**Task instructions**
Using the text about Jennie Bishop and her creative process, please explain in one to three sentences why she dives in immediately instead of questioning too much at the onset.
***** Extracted text *****
Jennie Bishop is one of those wonderful combinations of brains and whimsy. She is super fun to hang out with, spunky with a wry sense of humor, and ridiculously talented. I get the sense she doesn’t even know how talented she is. It’s almost as if she surprises herself when a project turns out amazing, as if it happened all on its’ own…but I know better. Her impeccable style, collaborative nature, and fearlessness is why her INTERIOR design studio, Studio Gild, was just named Best of the City by CS Magazine.  


Jennie's Creative Process : 

My process with design, or really anything in my life, is to dive in immediately… typically without checking the depth or temperature in the proverbial pool. If I question too much at the onset – “Should I do this?” “What if this happens?” “What will I do when…?” – then I probably won’t do it. So I dive in headfirst and tackle the issue with my gut. 

But I need to pause here. There is this thing I have to do before I can do anything. I have to clean the countertops, pick up the clutter and obliterate the piles to have a calm, orderly environment. Now my brain can be chaotic and run wild.  

Dream. Dig. 

Clip. Sort.

Look. Listen. Challenge. Refine. 

Draw. Study. 


Dream. Dig. 

Then I review my work, freak out, hate it, doubt it, most likely cry because I know it will bomb, and then sleep on it for a few days.
***** Dataset entries *****
Q: What does DFT-HSE06 give for 15R-zinc sulfide (+2.4% [11-20] uniaxial strain)?
A: The computed band gap E_g is 3.34 eV.
Experiment gives unstrained ZnS (zinc blende, F-43m) a band gap of 3.7 eV.

Task: estimate the DFT-HSE06 result for Heusler NbCo2Al (space group Fm-3m) (+1.6% biaxial strain in the (001) plane, other dimensions held).
Answer: computed band gap E_g 0.00 eV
When tetragonal RbCs4F3Br2 (space group No. 123) is calculated with DFT-PBEsol, the ΔH_f is -2.45 eV atom⁻¹. When monoclinic MgCd4ZnTe6 (space group No. 8) ((001)-plane biaxial strain: -0.5%) is calculated with DFT (r2SCAN), the lattice parameter a is 15.08 Å, the cell length b is 4.553 Å, the cell parameter along the c axis is 13.01 Å, the ρ is 5.362 g/cm^3, the mean distance to the closest neighbouring atom is 2.763 Å and the minimum first-shell distance around Zn is 2.652 Å. We ran DFT (LDA) on trigonal B2NP (space group No. 156) and found that its calculated smallest direct gap is 1.238 eV. When A15 Cr3Ge ((001)-plane biaxial strain: -2%) is calculated with DFT-PBE, the calculated band gap E_g is 0.00 eV. As measured, unstrained Cr3Ge (A15, Pm-3n) has a band gap of 0 eV (a metal, no gap).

Calculated properties

At the MACE-MPA-0 (machine-learned potential) level, PbTi2HfO6 (space group P4/mmm) shows an enthalpy of formation of -2.52 eV atom⁻¹.
At the PBE+D3(BJ) level, ordered GaTe₀.₂₅Se₀.₂₅S₀.₅ (space group P3m1, #156) shows an enthalpy of formation of -0.54 eV atom⁻¹.
At the DFT (PBEsol) level, Sr2NbPbO6 (space group P4/mmm) shows an enthalpy of formation of -2.39 eV atom⁻¹.
According to DFT (PBEsol), Cu₃Al₄ (space group C2/m, #12) has an enthalpy of formation of -0.10 eV atom⁻¹.
According to PET-OMat-S (machine-learned potential), TiFe (space group Pm-3m, #221) has an enthalpy of formation of -0.42 eV atom⁻¹. Experiment gives it a formation enthalpy of -45 kJ/mol (at 298 K, by solution calorimetry).
At the DFT (r2SCAN) level, ordered Sr₀.₅Ca₀.₅ZrO₃ (space group P4/mmm, #123) (remark: doubtful: it includes the strain energy of another functional's geometry) shows an enthalpy of formation of -3.52 eV atom⁻¹.
According to DFT (PBEsol), PbSi5Ge6 (space group P3m1) has an enthalpy of formation of 0.11 eV atom⁻¹.
At the MACE-MPA-0 (machine-learned potential) level, BaClI (space group F-43m, #216) shows an enthalpy of formation of -2.25 eV atom⁻¹.
According to DFT (r2SCAN), B₄N₃P (space group Cm, #8) has an enthalpy of formation of -0.68 eV atom⁻¹.
According to rVV10, CrGa₄ (space group Im-3m, #229) (remark: doubtful: it includes the strain energy of another functional's geometry) has an enthalpy of formation of -0.13 eV atom⁻¹.
According to SevenNet-l3i5 (machine-learned potential), In2HfSiO7 (space group Cm) has an enthalpy of formation of -2.38 eV atom⁻¹.
At the PBE+rVV10L level, L12 Fe₃Ge (remark: doubtful: it includes the strain energy of another functional's geometry) shows an enthalpy of formation of -0.11 eV atom⁻¹.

formula & symmetry & functional & result \\
\hline
Ca$_3$Ni$_8$Ga & R3m & DFT (r2SCAN) & V$_{zz}$ at the Ga nucleus -0.66 ×10²¹ V/m²; asymmetry parameter of the electric field gradient at Ga 0.00; size of the Ga NMR quadrupolar coupling C$_Q$ 2.72 MHz; highest zero-field quadrupole resonance frequency of the Ga nuclei 1.36 MHz \\
HfAgB & P$\bar{3}$m1 & DFT (r2SCAN) & V$_{zz}$ at the Hf nucleus 10.4 ×10²¹ V/m²; asymmetry parameter of the electric field gradient at Hf 0.00; size of the Hf NMR quadrupolar coupling C$_Q$ 847 MHz; highest zero-field quadrupole resonance frequency of the Hf nuclei 181 MHz; V$_{zz}$ at the Ag nucleus -1.28 ×10²¹ V/m²; asymmetry parameter of the electric field gradient at Ag 0.00 \\
TlCuPS$_3$ & P2$_1$/c & DFT (r2SCAN) & V$_{zz}$ at the P nucleus -0.45 ×10²¹ V/m²; asymmetry parameter of the electric field gradient at P 0.70 \\
TbPdSn & Pnma & DFT (r2SCAN) & V$_{zz}$ at the Pd nucleus 4.67 ×10²¹ V/m²; asymmetry parameter of the electric field gradient at Pd 0.33; size of the Pd NMR quadrupolar coupling C$_Q$ 74.4 MHz; highest zero-field quadrupole resonance frequency of the Pd nuclei 21.9 MHz; V$_{zz}$ at the Sn nucleus 11.5 ×10²¹ V/m²; asymmetry parameter of the electric field gradient at Sn 0.01 \\
Sc2CoZn & P4/mmm & DFT (r2SCAN) & V$_{zz}$ at the Sc nucleus 0.04 ×10²¹ V/m²; asymmetry parameter of the electric field gradient at Sc 0.00; size of the Sc NMR quadrupolar coupling C$_Q$ 0.222 MHz; highest zero-field quadrupole resonance frequency of the Sc nuclei 0.048 MHz; V$_{zz}$ at the Co nucleus 0.63 ×10²¹ V/m²; asymmetry parameter of the electric field gradient at Co 0.00 \\
V6C3N & R3 & DFT (r2SCAN) & V$_{zz}$ at the N nucleus 0.48 ×10²¹ V/m²; asymmetry parameter of the electric field gradient at N 0.00; size of the N NMR quadrupolar coupling C$_Q$ 0.236 MHz; highest zero-field quadrupole resonance frequency of the N nuclei 0.177 MHz \\
Sr$_2$BiCuO$_6$ & C2/m & DFT (r2SCAN) & V$_{zz}$ at the Sr nucleus -7.81 ×10²¹ V/m²; asymmetry parameter of the electric field gradient at Sr 0.58; size of the Sr NMR quadrupolar coupling C$_Q$ 57.6 MHz; highest zero-field quadrupole resonance frequency of the Sr nuclei 9.33 MHz; V$_{zz}$ at the Bi nucleus -36.6 ×10²¹ V/m²; asymmetry parameter of the electric field gradient at Bi 0.13 \\
LaSc$_2$ZrO & P4/mmm & DFT (r2SCAN) & V$_{zz}$ at the O nucleus -0.13 ×10²¹ V/m²; asymmetry parameter of the electric field gradient at O 0.00; size of the O NMR quadrupolar coupling C$_Q$ 0.083 MHz; highest zero-field quadrupole resonance frequency of the O nuclei 0.025 MHz \\
Sr$_2$LaPt & Amm2 & DFT (r2SCAN) & V$_{zz}$ at the La nucleus 12.1 ×10²¹ V/m²; asymmetry parameter of the electric field gradient at La 0.23; size of the La NMR quadrupolar coupling C$_Q$ 60.3 MHz; highest zero-field quadrupole resonance frequency of the La nuclei 12.8 MHz \\
KCN & Cc & DFT (r2SCAN) & V$_{zz}$ at the K nucleus 0.62 ×10²¹ V/m²; asymmetry parameter of the electric field gradient at K 0.26; size of the K NMR quadrupolar coupling C$_Q$ 0.899 MHz; highest zero-field quadrupole resonance frequency of the K nuclei 0.455 MHz; V$_{zz}$ at the C nucleus -7.93 ×10²¹ V/m²; asymmetry parameter of the electric field gradient at C 0.00 \\
Sc$_4$AuAsTe$_2$ & P2/m & DFT (r2SCAN) & V$_{zz}$ at the As nucleus 0.91 ×10²¹ V/m²; asymmetry parameter of the electric field gradient at As 0.90; size of the As NMR quadrupolar coupling C$_Q$ 6.87 MHz; highest zero-field quadrupole resonance frequency of the As nuclei 3.88 MHz \\
TlCuTiTe3 & P21/m & r²SCAN+rVV10 & V$_{zz}$ at the Ti nucleus -2.19 ×10²¹ V/m²; asymmetry parameter of the electric field gradient at Ti 0.18; size of the Ti NMR quadrupolar coupling C$_Q$ 13.1 MHz; highest zero-field quadrupole resonance frequency of the Ti nuclei 2.80 MHz \\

According to DFT (r2SCAN), GeO2 in No. 9 has a NLO coefficient d_powder of 1.31 pm/V, a maximum SHG coefficient d for parallel pump and harmonic polarizations of 1.96 pm/V and a Miller δ of 0.313 pm/V.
Simulation summary

Formula	Symmetry	Method	Result	expt.
NaPS3	Cc	DFT (r2SCAN)	average volume per atom 24.5 A^3/atom	-
monoclinic Tl2HgTe2	No. 14	r²SCAN+rVV10	shear modulus 7 GPa; Young's modulus 18 GPa	-
hexagonal YbAuSn	No. 189	DFT-PBE	average volume per atom 23.9 A^3/atom	YbAuSn (Imm2): volume = 23.23 Å³/atom (diffraction)
orthorhombic Ta2Nb2O5F10	No. 44	r²SCAN+rVV10	net magnetic moment μ 0.00 Bohr magnetons per atom	-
First-principles data

| crystal | symmetry | system | method | result |
|---|---|---|---|---|
| NiAl2 | - | (100) film, about 8 Å thick ({100} on the underlying tetragonal axes) | optB88-vdW | theoretical energy band gap 0.00 eV |
| Ge11C | C2, no. 5 | (1 0 0) surface, film thickness 12.2 Å | r2SCAN | surface energy 0.77 J m⁻² |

Simulation summary

zircon-type ZrSiO4, substitutional Na impurity at the Si site, site fraction 1/6 by DFT (LDA) (remark: doubtful: it includes the strain energy of another functional's geometry) → substitution energy 11.7 eV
*****
**Task response**
Jennie Bishop dives in immediately because, if she questions too much at the onset, she probably won't do the thing at all. So she goes in headfirst and tackles the issue with her gut.